The Remonstrants’ questions spread throughout the churches, fostering division, so much that in the Low Countries there were Arminian cities and regions, with rulers fighting against each other.
The advance of a Contra-Remonstrant leader, Maurice of Nassau, allowed concerned Dutch theologians to gather an international synod in the city of Dort (Dordrecht) to discuss the Remonstrants’ thesis. The delegation from Geneva included an Italian – Giovanni Diodati.
In reality, Diodati had no desire to travel to the Low Countries, and suggested that his nephew Bénédict Turretin (who would become father of the renowned Francis) take his place. Turretin was, like Diodati, a theology professor, who had already shown diplomatic skills. In some ways, it might have seen a better choice, especially since the Genevan delegation was also given the task of negotiating with the Dutch authorities for a remission of financial debts.
In any case, his request was denied, and he dutifully left for Dordt with his colleague Theodore Tronchin. Overall, it was a good choice. Diodati had demonstrated a remarkable faithfulness to the doctrines of the Reformation, an impressive spirit of initiative, and a sincere concern for the church of Italian refugees he pastored in Geneva. Besides, he was well known and respected all over Europe – mostly for his activity as Bible translator and his active efforts to promote the separation of the Republic of Venice from the Roman Catholic Church.
Giovanni Diodati was born in Geneva on June 3, 1576. His father Carlo was among the Christians who had emigrated from Lucca ten years earlier, after the evangelical ministry of the Reformer Peter Martyr Vermigli had provoked a harsh papal reaction.

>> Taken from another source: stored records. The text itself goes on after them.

Relaxed point defects in Fe3InSn2 (P6/mmm)

Each is one defect in a periodic cell, named by the atoms that it adds and removes. Nearby atoms may have rearranged, and its site needn't be the most stable one. Unless it was free, the lattice is the bulk crystal's, which may come from another functional.

One Fe vacancy (Fe23In8Sn16, net moment 2.1 μB), relaxed in r2SCAN:
47
Lattice="2.6568 -4.6017 -8.8938 2.6568 -4.6017 8.8938 -10.6272 0 0" pbc="T T T"
Fe -5.314 -4.602 -4.489
Fe -1.34 -6.906 -4.438
In -2.657 -4.601 -4.436
Fe 0 -4.602 -4.444
In 2.657 -4.602 -4.436
Fe -9.287 -2.298 -4.438
Fe -6.642 -2.301 -4.447
Fe -1.328 -2.301 -4.447
Sn -2.658 -7.692 -2.153
Sn 2.66 -7.671 -2.228
Sn -5.306 -6.14 -2.24
Sn -0.005 -6.147 -2.231
Sn -5.321 -3.063 -2.24
Sn 0.005 -3.056 -2.231
Sn -7.969 -1.512 -2.153
Sn -2.66 -1.532 -2.228
In -5.148 -9.201 0
Fe 1.306 -6.954 0
Fe 4.011 -6.949 0
Fe -4.022 -6.803 0
Fe -1.293 -6.806 0
In 2.655 -4.669 0
Fe -5.314 -4.602 0
Fe 0 -4.602 0
In -2.655 -4.534 0
Fe -6.606 -2.401 0
Fe 1.293 -2.397 0
Fe -4.011 -2.255 0
Fe -1.306 -2.249 0
In -5.479 -0.003 0
Fe -2.657 0 0
Sn -2.658 -7.692 2.153
Sn 2.66 -7.671 2.228
Sn -5.306 -6.14 2.24
Sn -0.005 -6.147 2.231
Sn -5.321 -3.063 2.24
Sn 0.005 -3.056 2.231
Sn -7.969 -1.512 2.153
Sn -2.66 -1.532 2.228
Fe -1.34 -6.906 4.438
In -2.657 -4.601 4.436
Fe 0 -4.602 4.444
In 2.657 -4.602 4.436
Fe -9.287 -2.298 4.438
Fe -6.642 -2.301 4.447
Fe -1.328 -2.301 4.447
Fe -5.314 -4.602 4.489

One In vacancy (Fe24In7Sn16, net moment 1.7 μB), relaxed in r2SCAN:
47
Lattice="2.6568 -4.6017 -8.8938 2.6568 -4.6017 8.8938 -10.6272 0 0" pbc="T T T"
In 2.657 -4.602 -4.45
Fe 1.329 -6.904 -4.435
Fe -5.313 -4.603 -4.435
In -2.657 -4.602 -4.447
Fe -0.001 -4.601 -4.435
Fe -6.642 -2.3 -4.435
Fe -3.985 -2.301 -4.447
Fe 1.328 -2.301 -4.447
Sn -2.684 -7.685 -2.226
Sn 2.683 -7.686 -2.222
Sn -5.312 -6.167 -2.222
Sn -0.001 -6.136 -2.224
Sn -5.312 -3.067 -2.224
Sn -0.002 -3.037 -2.222
Sn -7.997 -1.517 -2.222
Sn -2.629 -1.518 -2.226
Fe -2.714 -9.202 0
Fe -4.013 -6.953 0
Fe 4.014 -6.953 0
Fe -1.31 -6.892 0
Fe 1.309 -6.891 0
Fe -5.314 -4.579 0
In -2.657 -4.602 0
Fe 0 -4.624 0
In 2.657 -4.602 0
Fe -6.623 -2.312 0
Fe -4.003 -2.311 0
Fe -1.301 -2.25 0
Fe 1.299 -2.25 0
In -5.314 0 0
Fe -2.599 -0.002 0
Sn -2.684 -7.685 2.226
Sn 2.683 -7.686 2.222
Sn -5.312 -6.167 2.222
Sn -0.001 -6.136 2.224
Sn -5.312 -3.067 2.224
Sn -0.002 -3.037 2.222
Sn -7.997 -1.517 2.222
Sn -2.629 -1.518 2.226
Fe 1.329 -6.904 4.435
Fe -5.313 -4.603 4.435
In -2.657 -4.602 4.447
Fe -0.001 -4.601 4.435
Fe -6.642 -2.3 4.435
Fe -3.985 -2.301 4.447
Fe 1.328 -2.301 4.447
In 2.657 -4.602 4.45

One Sn vacancy (Fe24In8Sn15, net moment 0.8 μB), relaxed in r2SCAN:
47
Lattice="2.6568 -4.6017 -8.8938 2.6568 -4.6017 8.8938 -10.6272 0 0" pbc="T T T"
In -2.657 -4.616 -8.842
In 2.656 -4.606 -8.839
Fe -4.014 -6.805 -4.455
Fe -1.303 -6.808 -4.454
In 2.655 -4.681 -4.494
Fe -5.309 -4.619 -4.457
Fe -0.007 -4.623 -4.46
In -2.657 -4.542 -4.466
Fe -6.674 -2.394 -4.463
Fe 1.364 -2.39 -4.464
Sn -2.659 -7.705 -2.299
Sn -7.971 -1.508 -2.29
Sn 2.66 -7.686 -2.229
Sn -0.007 -6.155 -2.223
Sn -5.304 -6.145 -2.217
Sn -5.332 -3.066 -2.22
Sn 0.016 -3.058 -2.231
Sn -2.66 -1.545 -2.226
Fe -6.606 -6.892 -0.001
Fe -4.011 -6.895 -0.007
Fe -1.346 -6.922 -0.009
Fe 1.333 -6.918 -0.002
Fe -5.314 -4.633 0.047
In -2.658 -4.615 0.021
Fe 0 -4.615 -0.007
In 2.657 -4.614 0.025
Fe -9.286 -2.306 -0.001
Fe -6.633 -2.323 0.016
Fe -4.006 -2.327 0.016
Fe -1.33 -2.311 -0.001
Fe -2.659 -0.011 0.003
Sn -2.816 -7.592 2.205
Sn 2.817 -7.59 2.212
Sn -0.002 -6.19 2.207
Sn 0.001 -3.079 2.211
Sn -7.911 -1.528 2.209
Sn -2.715 -1.539 2.211
Fe -5.314 -6.206 2.412
Sn -5.313 -3.374 2.371
Fe -1.35 -6.859 4.433
Fe 1.347 -6.857 4.431
In -7.757 -4.619 4.364
In -2.872 -4.622 4.363
Fe 0 -4.616 4.428
Fe -1.359 -2.366 4.433
Fe 1.361 -2.363 4.432
Fe -5.312 -4.609 8.862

In spite of his young age (he was only 25 when he arrived in Geneva), Carlo became one of the most prosperous and esteemed merchants in the Swiss city, earning the means to give Giovanni the best education.
Giovanni excelled in his studies at the Geneva and Herborn Academies, becoming doctor of theology at 19 and professor of Hebrew at 20. He went on to teach the Geneva Academy, earning a reputation as one of the best linguists.
In 1600, he married Maddalena Burlamacchi, also from Lucca. Together, they had nine children: five boys and four girls. Besides teaching, he pastored the Italian church in Geneva.